I rocked Dominic and put him to bed--with the door cracked open so he could have some light and he said, Mommy, I love you. And I said, " I love you too Dominic."

Sunday, August 22, 2010

Butterfly Quote




I found this quote and I love it. I figured I would post it so I don't forget it.






A butterfly lands near us, and for a brief moment its beauty belongs to the world. But then it flies on again, and though we wish it could have stayed, we feel so blessed to have seen it.

Thursday, August 19, 2010

Day of Hope

Today August 19 is the Day of Hope. I think it is such a beautiful thing to do in order to remember the babies that we have lost. I think it is the nicest thing that It us celebrated because I am always thinking about Isabella.

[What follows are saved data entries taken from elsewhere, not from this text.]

{"compound": "Be3 Ru2", "space_group": "No. 127", "method": "r2SCAN", "real part of the dielectric function at 633 nm": 3.8, "optical dielectric constant (imaginary part, 633 nm)": 26}
{"compound": "As1 Au1 Sc2", "space_group": "No. 63", "method": "r2SCAN", "nearest-neighbour bond length d(Sc–As) [Å]": 2.64, "nearest-neighbour bond length d(Sc–Au) [Å]": 2.78}
{"compound": "P1 Sc4 Se3", "space_group": "No. 65", "method": "r2SCAN", "worst-axis ρ_0λ [×10⁻¹⁶ Ω m²]": 23.1}
{"compound": "Al1 In2 Sb1 Se6", "space_group": "No. 15", "method": "r²SCAN+rVV10", "In 5s orbital occupancy per atom": 1.0, "occupied In 5s band center relative to the valence band maximum [eV]": -6.03, "In 5p orbital occupancy per atom": 1.5, "Al 3p orbital occupancy per atom": 1.7, "Sb 5s orbital occupancy per atom": 1.9, "occupied Sb 5s band center relative to the valence band maximum [eV]": -7.94}
{"compound": "C12H10Br2CdN4S4", "space_group": "P21212", "method": "r²SCAN+rVV10", "average Cd Bader charge [e]": 1.00, "average C Bader charge [e]": 0.24, "average N Bader charge [e]": -1.37, "average H Bader charge [e]": 0.23, "average S Bader charge [e]": 0.15, "average Br Bader charge [e]": -0.63}
{"compound": "MgIr2Ga", "space_group": "Fm-3m", "method": "r2SCAN", "real part of the dielectric function at 633 nm": 3.1, "optical dielectric constant (imaginary part, 633 nm)": 12}
{"compound": "Ag5Te3", "space_group": "I4/mcm", "method": "r²SCAN+rVV10", "C_abs/V of a small sphere in water (400–700 nm) [μm²/μm³]": 9.5, "C_abs/V of a small sphere in water (700–1350 nm) [μm²/μm³]": 4.9}
{"compound": "Ra2CuO2Br", "space_group": "R-3m", "method": "r²SCAN+rVV10", "effective mass of holes in the a–b plane [m₀]": 7.1}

First-principles data

Compound & Space group & Functional & Mixing enthalpy with respect to Cm InGa₂Al₂As₅ and Cm InGa₂Al₂P₅ [meV/atom] & Directionally averaged hole effective mass (harmonic mean) [m₀] \\
\hline
Al₂AsGa₂InP₄ & Cm, monoclinic & DFT-PBE & 4.547 & 0.230 \\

MACE-MPA-0 (machine-learned potential) gives Co3Ni2Si10 [C2/m, #12] a lowest q = 0 optical phonon frequency ν_opt (minus sign if imaginary) of 110.3 1/cm. r2SCAN+D3(BJ) gives cubic CsF3Pb [Pm-3m, #221] a direction-averaged hole mass m_h (harmonic mean) of 0.348 m₀. PBE+U predicts that CrKMnO4 [Pnma, #62] has a largest local magnetic moment (spin contribution) of 3.570 μ_B. GGA-PBE gives ordered InGa0.5Al0.5O3 [P-6m2, #187] a mean atomic volume of 11.7 Å^3/atom. In experiments on unstrained NTi2 (I41/amd), a = 4.149, c = 8.786 Å (powder neutron diffraction). In experiments on unstrained NTi2 (P42/mnm), the density is 4.91 g/cm³ (X-ray density). GGA-PBE predicts that δ′-NTi2 [I41/amd, #141] (biaxially strained by -0.75% in the (001) plane) has an a-axis length of 4.117 Å, a c lattice constant of 8.914 Å, a density ρ of 4.824 g/cm^3, a mean nearest-neighbor separation of 2.058 Å, a minimum distance from Ti to its nearest neighbors of 2.058 Å and a longest Ti bond length in the first coordination shell of 2.066 Å. r²SCAN gives Mg2AsH [P4/mmm] (remark: without LO-TO splitting) a highest optical phonon frequency at Γ of 883 1/cm. optB88-vdW predicts that ordered GeS1.5Se0.5 [P3m1, #156] (remark: doubtful: it includes the strain energy of another functional's geometry) has a formation energy per atom of -0.26 eV atom⁻¹. GGA-PBE gives ordered W0.5Mo0.5O3 [P4/nmm, #129] (P = 2.5 GPa) a calculated band gap E_g of 0.19 eV. optB88-vdW predicts that AgAu2Pd [F-43m, #216] has a formation energy per atom of -0.08 eV atom⁻¹. GGA-PBE predicts that ordered Ba0.75Ca0.25Br2 [Pm-3m, #221] has a B_0 of 26 GPa. mBJ gives BaO9Sn3Sr2 [P4/mmm, #123] ([110] axis strained uniaxially by +2.4%) a calculated band gap E_g of 2.37 eV. Experiment gives O3SrTi (cubic perovskite, Pm-3m) a band gap of 3.2 eV. HSE gives O3SrTi [Amm2, #38] a calculated band gap E_g of 3.50 eV. Experimentally, Si (Ia-3) has a volume of 18.26 Å³/atom (diffraction). LDA predicts that BC8 Si has a mean atomic volume of 17.7 Å^3/atom. PBE0@PBE predicts that ordered Ba0.5Sr0.5ZrO3 [P4/mmm, #123] (+3.6% biaxial (001) strain at constant perpendicular cell length) has a calculated lowest direct bandgap of 5.909 eV. r²SCAN gives N2RuZr [R-3m, #166] (+3.6% [0001]/[1-100] shear strain) (remark: without LO-TO splitting) a highest optical phonon frequency at Γ of 636 1/cm. PET-OMat-S (machine-learned potential) gives B2CoFe [P21/m, #11] (+1.6% biaxial (001) strain at constant perpendicular cell length) an E_strained − E_unstrained of 7.945 meV atom⁻¹ and an average of the two in-plane principal stresses (tension taken as positive) of 9.823 GPa.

It makes me feel like other people are remembering her today too and I love that since she is so special.

To me Day of Hope represents many different things. It makes me hope that one day I will not have such a heavy heart. I will always have a void from losing Isabella but I hope that eventually it will be easier to function. I hope that one day I will be able to talk about how strong, brave, and courageous Isabella was without breaking down in tears. I hope one day I can help another mom in need. I hope that one day I will not be so angry. I hope that one day I will not be so sad. I hope that one day I our family will be united again.

Tuesday, August 17, 2010

Breathe

Breathe. . . it is something that we take for granted. I decided to call my blog "Breathe" because it is a reminder to me. We breathe all the time and most of us do it without thinking about it. It is one of the most important functions of life, yet for me it has become hard. Why am I allowed to breathe when Isabella couldn't. Now I feel like at times I can't breathe...or I have to remind myself to breathe. "Come on Denielle--just breathe and it will be alright." I repeat this to myself sometimes because the pain is so terrible that it hurts to breathe.

It hurts to breathe because my daughter could not breathe on her own, and believe me she tried.

Sunday, August 15, 2010

First Entry

I have never written a blog before but I decided to start one to help me deal with the loss of our baby girl, Isabella Rose. Isabella was such a blessing and taught me so many things in her short 6 days here on earth. I miss her more and more everyday and I hope that one day my entries will be more hopeful and happy instead of sad and angry. I know that I am grieving and I always will grieve for her but I also want to share happy moments and memories of my darling Isabella. Hopefully this blog can provide an outlet to me where I can feel free to express my feelings about our family's terrible loss. I also hope that reading about my experiences can help other mother's who are going through this terrible tragedy and maybe these mothers can find some comfort in my words or just comfort knowing that there are other mother's who are in pain as well.